Required action:
Copy all lines holding the word "tetragonal" from the entries.

Collected data:
--------------------------------------------------

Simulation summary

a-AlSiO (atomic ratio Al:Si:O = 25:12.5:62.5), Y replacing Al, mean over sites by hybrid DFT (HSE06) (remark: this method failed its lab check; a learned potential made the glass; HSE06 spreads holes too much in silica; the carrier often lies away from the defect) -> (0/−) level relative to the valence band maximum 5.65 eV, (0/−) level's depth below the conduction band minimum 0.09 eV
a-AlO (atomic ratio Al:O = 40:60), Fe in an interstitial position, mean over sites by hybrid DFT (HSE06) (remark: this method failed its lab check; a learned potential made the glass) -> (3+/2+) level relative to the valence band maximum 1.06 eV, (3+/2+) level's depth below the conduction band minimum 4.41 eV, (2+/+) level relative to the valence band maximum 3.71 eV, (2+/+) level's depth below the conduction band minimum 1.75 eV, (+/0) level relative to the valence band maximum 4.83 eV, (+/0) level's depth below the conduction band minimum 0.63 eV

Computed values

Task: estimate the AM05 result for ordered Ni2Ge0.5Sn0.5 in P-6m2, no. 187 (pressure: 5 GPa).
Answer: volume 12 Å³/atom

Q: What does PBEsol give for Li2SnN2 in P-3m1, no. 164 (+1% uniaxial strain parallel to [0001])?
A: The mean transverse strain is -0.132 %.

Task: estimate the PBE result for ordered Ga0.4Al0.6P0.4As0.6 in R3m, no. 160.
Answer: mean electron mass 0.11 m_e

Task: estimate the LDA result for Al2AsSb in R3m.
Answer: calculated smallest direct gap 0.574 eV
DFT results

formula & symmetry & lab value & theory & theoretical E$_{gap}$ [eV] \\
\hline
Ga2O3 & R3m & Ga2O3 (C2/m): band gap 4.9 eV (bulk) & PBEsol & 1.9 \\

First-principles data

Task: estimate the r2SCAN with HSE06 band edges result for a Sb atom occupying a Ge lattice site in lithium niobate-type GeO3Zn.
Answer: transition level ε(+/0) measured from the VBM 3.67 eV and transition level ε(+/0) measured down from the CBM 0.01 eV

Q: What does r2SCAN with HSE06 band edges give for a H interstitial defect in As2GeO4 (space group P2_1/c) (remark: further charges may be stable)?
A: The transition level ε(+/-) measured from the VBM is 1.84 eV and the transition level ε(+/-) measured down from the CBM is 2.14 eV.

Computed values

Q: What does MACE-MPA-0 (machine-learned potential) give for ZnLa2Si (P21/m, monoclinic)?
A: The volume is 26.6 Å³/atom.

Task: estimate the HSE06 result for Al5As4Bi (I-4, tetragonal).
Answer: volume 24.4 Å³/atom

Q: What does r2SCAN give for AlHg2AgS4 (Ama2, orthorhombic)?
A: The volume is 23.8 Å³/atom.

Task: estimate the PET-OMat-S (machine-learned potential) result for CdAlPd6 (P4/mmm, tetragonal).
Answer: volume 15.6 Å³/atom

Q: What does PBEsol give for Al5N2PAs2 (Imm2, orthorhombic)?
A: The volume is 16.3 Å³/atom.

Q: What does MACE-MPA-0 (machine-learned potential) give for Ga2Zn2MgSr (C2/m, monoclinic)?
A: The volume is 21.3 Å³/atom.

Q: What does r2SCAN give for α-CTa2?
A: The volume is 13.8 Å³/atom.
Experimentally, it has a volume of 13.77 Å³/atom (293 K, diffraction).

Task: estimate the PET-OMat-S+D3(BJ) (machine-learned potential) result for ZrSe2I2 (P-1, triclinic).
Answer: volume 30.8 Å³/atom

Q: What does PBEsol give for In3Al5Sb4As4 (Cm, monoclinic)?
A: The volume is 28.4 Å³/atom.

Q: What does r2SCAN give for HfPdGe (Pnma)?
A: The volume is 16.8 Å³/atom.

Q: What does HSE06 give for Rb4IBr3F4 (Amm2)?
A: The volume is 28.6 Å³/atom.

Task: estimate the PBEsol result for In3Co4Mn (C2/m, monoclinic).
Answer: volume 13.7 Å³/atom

--------------------------------------------------

Solved exercise:
Task: estimate the HSE06 result for Al5As4Bi (I-4, tetragonal).
Task: estimate the PET-OMat-S (machine-learned potential) result for CdAlPd6 (P4/mmm, tetragonal).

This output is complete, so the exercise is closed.